A vision inspection system using 3D modelling could save composite manufacturers valuable time and money by eliminating the manual inspection process of composite materials and parts, according to researchers at the University of Sheffield Advanced Manufacturing Research Centre.
The strength of a composite component is dependent on the correct alignment of the fibres from which it is made; fibres which are laid incorrectly can result in a range of defects that affect the structural integrity of the final part. While quality checks during the lay-up process are vital they can take 70 per-cent or more of total machine time and is a huge cost.
Detecting such defects, from gaps and overlaps to the presence of foreign objects and debris, at the relatively early lay-up stage of production is much more efficient and cost effective than identifying unacceptable weak points in the material once it is part of a completed component.
The Composite Centre at the AMRC has researched what systems were being successfully employed in related applications which identified the capabilities of the Absolute Arm and its laser scanner options, products developed by Hexagon’s Manufacturing Intelligence division.
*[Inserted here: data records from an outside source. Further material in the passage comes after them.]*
We ran PBEsol on As₄Bi₃Pt₄Sb (R3) and found that its density of states within about 0.4 eV of the Fermi level is 0.227 states/eV per atom and its energy of mixing from PtSbAs and PtBiAs in the P213 structure is 5.221 meV/atom.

Computed values

## hexagonal Co<sub>2</sub>Ca<sub>2</sub>Cl in P6<sub>3</sub>/mmc
DFT (r2SCAN) results
shear modulus G: 24 GPa
modulus of elasticity: 63 GPa

## rhombohedral Ni<sub>2</sub>Sb<sub>3</sub> in R-3c
DFT (r2SCAN) results
shear modulus G: 40 GPa
modulus of elasticity: 107 GPa

## orthorhombic Fe<sub>4</sub>O<sub>5</sub> in Cmcm
DFT (r2SCAN) results
shear modulus G: 76.9 GPa
modulus of elasticity: 205 GPa

## chalcopyrite CuTlSe<sub>2</sub>
DFT-PBEsol results
shear modulus G: 19 GPa
modulus of elasticity: 52 GPa

## chalcopyrite MgSiAs<sub>2</sub>
DFT (r2SCAN) results
shear modulus G: 32 GPa
modulus of elasticity: 83 GPa

## Al2GeSe in I-42d
DFT (r2SCAN) results
shear modulus G: 36 GPa
modulus of elasticity: 90 GPa

## α-GeS
r2SCAN+rVV10 results
shear modulus G: 24 GPa
modulus of elasticity: 56 GPa

## monoclinic FeMgGe<sub>2</sub>O<sub>6</sub> in C2/c
r2SCAN+U results
shear modulus G: 63 GPa
modulus of elasticity: 161 GPa

## Fe2Co2Al in R-3m
DFT (r2SCAN) results
shear modulus G: 106 GPa
modulus of elasticity: 265 GPa

## rhombohedral Rb<sub>2</sub>GeTeO<sub>6</sub> in R3
DFT (r2SCAN) results
shear modulus G: 40 GPa
modulus of elasticity: 100 GPa

## tetragonal NiFe<sub>5</sub>B<sub>2</sub> in I4/mcm
DFT (r2SCAN) results
shear modulus G: 112 GPa
modulus of elasticity: 281 GPa

## trigonal InSiS<sub>3</sub> in P-31m
r2SCAN+rVV10 results
shear modulus G: 20 GPa
modulus of elasticity: 51 GPa

## orthorhombic AlPt<sub>4</sub>Fe<sub>3</sub> in Pmmm
DFT (r2SCAN) results
shear modulus G: 81 GPa
modulus of elasticity: 216 GPa

## orthorhombic NiCu<sub>2</sub>TeO<sub>6</sub> in Ibca
r2SCAN+U+rVV10 results
shear modulus G: 64 GPa
modulus of elasticity: 172 GPa

## orthorhombic Al<sub>2</sub>PbO<sub>5</sub> in Cmcm
DFT (r2SCAN) results
shear modulus G: 59 GPa
modulus of elasticity: 158 GPa

## orthorhombic PbBa<sub>2</sub> in Pnma
DFT (r2SCAN) results
shear modulus G: 11 GPa
modulus of elasticity: 28 GPa

## Sr3(AsO4)2 in R-3m
r2SCAN+rVV10 results
shear modulus G: 48 GPa
modulus of elasticity: 124 GPa

## trigonal PdZnTeO<sub>6</sub> in P-31c
r2SCAN+rVV10 results
shear modulus G: 67 GPa
modulus of elasticity: 175 GPa

## MgNiSnO4 in Imma
DFT (r2SCAN) results
shear modulus G: 68 GPa
modulus of elasticity: 178 GPa

## tetragonal Ta<sub>2</sub>La<sub>3</sub>N<sub>6</sub> in I4/mmm
DFT (r2SCAN) results
shear modulus G: 91 GPa
modulus of elasticity: 232 GPa

## tetragonal MnZnMg<sub>14</sub>O<sub>16</sub> in P4/mmm
r2SCAN+U results
shear modulus G: 124 GPa
modulus of elasticity: 298 GPa

## C15 ZrZn2 in Fd-3m
DFT (r2SCAN) results
shear modulus G: 73 GPa
modulus of elasticity: 180 GPa

## orthorhombic RhYGe<sub>2</sub> in Immm
DFT (r2SCAN) results
shear modulus G: 55 GPa
modulus of elasticity: 143 GPa

## tetragonal MnCu<sub>2</sub>I<sub>4</sub> in I-42m
r2SCAN+U results
shear modulus G: 10 GPa
modulus of elasticity: 26 GPa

Calculated properties

At the r2SCAN+U level, triclinic NbTi₂O₅ (P1) (remark: the magnetic order is undecided) shows a site magnetic moment (max.) of 0.70 Bohr magnetons, a saturation magnetization of 0.13 T, a modulus of the electron spin polarization P(EF) of 75 % and an energy of the lowest non-ferromagnetic order relative to the ferromagnetic state of 0.0 meV per magnetic atom.
According to r²SCAN, monoclinic Ti₃YN₅ (C2/m) has a theoretical Eg of 0.0 eV.
At the optB86b-vdW level, cubic CF₄ (I4̄3m) shows a theoretical Eg of 9.1 eV.
At the GGA-PBEsol level, orthorhombic Pd₂FeGe₃ (Pnma) shows a formation enthalpy of -0.4 eV per atom.
According to r²SCAN, orthorhombic SnFe₃Mg₃Ge₂ (Pmmn) has a theoretical Eg of 0.0 eV.
According to r²SCAN, triclinic Ag₄Rh₂Sr₉ (P1̄) has an atomic volume of 33 Å³/atom.
At the r²SCAN level, rhombohedral Tc₂PbSrO₆ (R32) shows a theoretical Eg of 1.4 eV.
According to r2SCAN+rVV10, the perovskite TaLaON₂ (121) surface (Imma) has an ionisation energy of 4.9 eV.
At the HSE06 level, rhombohedral InFeO₃ (R32) shows a theoretical Eg of 3.7 eV.
According to a test of r2SCAN+U's magnetic order (no splitting calculated), cubic Cu₃CaGe₄O₁₂ (Im3̄) (remark: not an altermagnet) has a HSE06 mean altermagnetic band splitting of 0.000 eV.
According to r²SCAN, trigonal FeMgTe₂ (P3̄m1) has a site magnetic moment (max.) of 3.41 Bohr magnetons, a saturation magnetization of 0.00 T and an energy of the lowest non-ferromagnetic order relative to the ferromagnetic state of -32 meV per magnetic atom.
At the r2SCAN+U level, NiCr3O6 (C2/m) shows an atomic volume of 10 Å³/atom.
At the r2SCANh level, monoclinic CdCuO₂ (C2/m) shows a site magnetic moment (max.) of 0.68 Bohr magnetons, a saturation magnetization of 0.00 T and an energy of the lowest non-ferromagnetic order relative to the ferromagnetic state of -13 meV per magnetic atom.
According to r²SCAN, La7Be3B39 (R3) (remark: metallic, and in good metals electrons carry most of the heat) has an average sound velocity vm of 5.59 km/s, a maximum sound velocity over all directions of 10.00 km/s, a slowest speed of sound in any crystal direction of 4.25 km/s, a polycrystalline acoustic impedance of 38.8 MRayl and a Cahill minimum thermal conductivity κ_min at room temperature of 1.55 W/m·K.
According to PBEsol+DMFT at 600 K with a fixed double counting, paramagnetic, cubic Fe₂Nb (Fd3̄m) (double counting: fixed, bands: pbesol, kelvin: 600) has a band gap of the paramagnetic state from DMFT of 0.0 eV, a DMFT mass enhancement 1/Z of 2.04, a coefficient of the T-linear electronic heat capacity per formula unit in DMFT of 27.2 mJ/(mol K²), a DMFT long-time local moment along one axis in the paramagnetic state, maximum over sites of 0.84 Bohr magnetons and a largest instantaneous local magnetic moment along one axis from DMFT of 2.01 Bohr magnetons.
According to r2SCAN+U, TiWO4 (P2/m) has a formation enthalpy of -2.6 eV per atom.
According to r²SCAN, tetragonal V₂IrO₆ (P4₂/mnm) (wavelength: 633, thickness: 10) has a reflectivity R(λ = 633 nm) of 36 %, a quasi-static Q_LSPR (−ε1/ε2) at 633 nm of 0.00, a CIE L* of 62, a red–green coordinate a* of 0.00, a b* of 10 and a C*ab of 10.
According to r²SCAN, hexagonal K₃BN₂ (P6₃/mmc) (ISPIN = 1) has an atomic volume of 21 Å³/atom.
According to r²SCAN, tetragonal Ir₃Cr₂Ti (P4/mmm) has a formation enthalpy of -0.4 eV per atom.
According to r2SCAN+rVV10, monoclinic AlIn₂AsP₂ (P2) has a formation enthalpy of -0.5 eV per atom.
Experiment gives Sc2S3 (Fddd) a band gap of 2.8 eV. According to r2SCAN+rVV10, monoclinic Sc₂S₃ (P2₁/m) has a theoretical minimum vertical gap between the valence and conduction bands of 1.59 eV.
According to r²SCAN, monoclinic NbTiGdCaO₆ (Cc) has a bulk modulus B of 186 GPa.
According to r²SCAN, orthorhombic Pd₅CoGe₃ (Amm2) has a magnetic moment per atom of 0.1 μ_B/atom.
At the r²SCAN level, monoclinic InWCa₃As₅ (Cm) shows a formation enthalpy of -0.8 eV per atom.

Measurements on unstrained SiO2 (P42/mnm) find an optical gap of 8.75 eV (single crystal, 290 K, optical absorption threshold). We ran SOGGA11-X on quartz (SiO2) in P3221, No. 154 (uniaxial strain ε = +0.5% along [0001]) and found that its calculated smallest direct gap is 9.940 eV.

Measurements on Mg0.5Zn0.5O (alloy, P63mc) find a band gap of 4.5 eV (film). When ordered Mg0.5Zn0.5O in Cmmm, No. 65 (+0.75% (001) biaxial strain) is calculated with DFT-HSE06, the calculated smallest direct gap is 3.795 eV.

When TiCdCu2S2Se2 in Fmm2, No. 42 is calculated with DFT-HSE06, the calculated smallest direct gap is 1.728 eV.

We ran optB88-vdW on BiLuO3 in R-3, No. 148 (6 GPa) and found that its calculated smallest direct gap is 2.005 eV.

When Ga5InN6 in P3m1, No. 156 is calculated with DFT-HSE06, the calculated smallest direct gap is 1.990 eV.

When SiSSe in C2/m, No. 12 (2 GPa) is calculated with HSE06+D3, the calculated smallest direct gap is 3.584 eV.

When ordered Ga0.5Al0.5Sb in P2/m, No. 10 is calculated with DFT-HSE06, the calculated smallest direct gap is 0.529 eV.

When PbSi4O9 in C2 is calculated with DFT-HSE06, the calculated smallest direct gap is 4.965 eV.

We ran HISS on ZnInTlSiTe4 in I222, No. 23 (uniaxial strain ε = +0.5% along [100]) and found that its calculated smallest direct gap is 0.696 eV, its energy relative to the unstrained cell is 0.145 meV/atom and its uniaxial stress, positive in tension is 0.297 GPa.

When AlGa2ScN4 in Pmm2, No. 25 (uniaxial strain ε = +1% along [100]) is calculated with HSE12s, the calculated smallest direct gap is 4.135 eV.

When AuLa2LiO2Se2 in P-4m2, No. 115 (ε_biax = +2.4% in the (001) plane, all other strains zero) is calculated with TM, the calculated smallest direct gap is 1.306 eV.

We ran DFT-r2SCAN on RbN3 in P4/mmm, No. 123 and found that its calculated smallest direct gap is 4.237 eV.

We ran DFT-HSE06 on TlAl2Ir3Mn3Ta3 in Imm2, No. 44 (-1.5% (001) biaxial strain) and found that its calculated smallest direct gap is 1.442 eV, its energy relative to the unstrained cell is 8.673 meV/atom and its mean in-plane stress, positive in tension is -6.393 GPa.

Experiment gives unstrained InCuS2 (chalcopyrite, I-42d) a band gap of 1.53 eV (single crystal, 300 K, spectroscopic ellipsometry). When chalcopyrite InCuS2 (-1% (100) biaxial strain) is calculated with DFT-HSE06, the calculated smallest direct gap is 1.296 eV, the energy relative to the unstrained cell is 1.007 meV/atom and the mean in-plane stress, positive in tension is -0.753 GPa.

When Pb5Se4Te in C2/m (+1.5% uniaxial strain along [001], other dimensions held) is calculated with DFT-r2SCAN, the calculated smallest direct gap is 0.801 eV.

When Hg2Zn4Se4TeS in Cm, No. 8 is calculated with DFT-r2SCAN, the calculated smallest direct gap is 0.234 eV.

We ran DFT-HSE06 on ordered Si0.125Ge0.875 in P-4m2, No. 115 (uniaxial strain ε = -3% along [110]) and found that its calculated smallest direct gap is 1.009 eV, its energy relative to the unstrained cell is 6.865 meV/atom and its uniaxial stress, positive in tension is -3.181 GPa.

We ran MN12-SX on HfNBr in Pmmn, No. 59 and found that its calculated smallest direct gap is 3.413 eV.

When CdSrK2Cl6 in Fm-3m, No. 225 is calculated with optB88-vdW, the calculated smallest direct gap is 4.017 eV.

When Al2NP in Pmc21, No. 26 (12 GPa) is calculated with DFT-HSE06, the calculated smallest direct gap is 1.666 eV.

Experimentally, HfSrO3 (Pnma) has a band gap of 6.1 eV (film, spectroscopic ellipsometry). When HfSrO3 in R-3, No. 148 is calculated with r²SCAN+D3(BJ), the calculated smallest direct gap is 5.267 eV.

When Al2GaP2Sb in I-4m2, No. 119 (uniaxial strain ε = -1.2% along [001]) is calculated with WC, the calculated smallest direct gap is 0.964 eV.

We ran DFT-HSE06 on AlSbO4 in P21, No. 4 and found that its calculated smallest direct gap is 4.974 eV.

When PtK2Te2 in Immm, No. 71 is calculated with DFT-HSE06, the calculated smallest direct gap is 2.165 eV.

Hexagon has developed a composite inspection system especially for measuring fibre orientations, which we believed could be a potential candidate for solving some of our inspection problems. They were able to bring the system to the AMRC to perform a case study – an Absolute Arm with RS5 Laser Scanner and a Vision System 3D.
The Vision System 3D is a camera-based sensor that can accurately detect the orientation of composite fibres using pixel-based algorithms. The system uses a metrological Absolute Arm for position referencing and, combined with scans made using the arm’s laser scanner and camera functionalities, this fibre orientation data can be mapped onto a three-dimensional model of the part being inspected using the dedicated Explorer 3D software platform.
The system lets us validate the design and simulation work that we do at our desks to make sure our design intent is being manufactured, so it becomes a good validation step for our design and manufacture process.
The researchers are primarily using the system for weaving, braiding and preforming processes. Once they perform that initial manufacturing process, they can bring the part to the workstation and use the new inspection system to do a scan of the part to generate the 3D profile of the part.
Using some of the advanced algorithms that are built into the software, they are able to determine fibre orientations that can give an indication of some of the defects that are present in the part.
That information is then taken back into the design and analysis software to update the models with the data from the as-manufactured part in order to perform an analysis which can then be compared against the as-designed part. This provides valuable information for comparing both ‘real’ and ‘virtual’ environments.
This system is one of a number of solutions for composite fibre inspection that has been developed by Hexagon’s Vision and Composites product group in Aachen, Germany. The next stage of the project is to investigate how the technology can be further developed to make them robust enough to pick up some of the more complex defects that we’re hoping to achieve solutions for in the near future.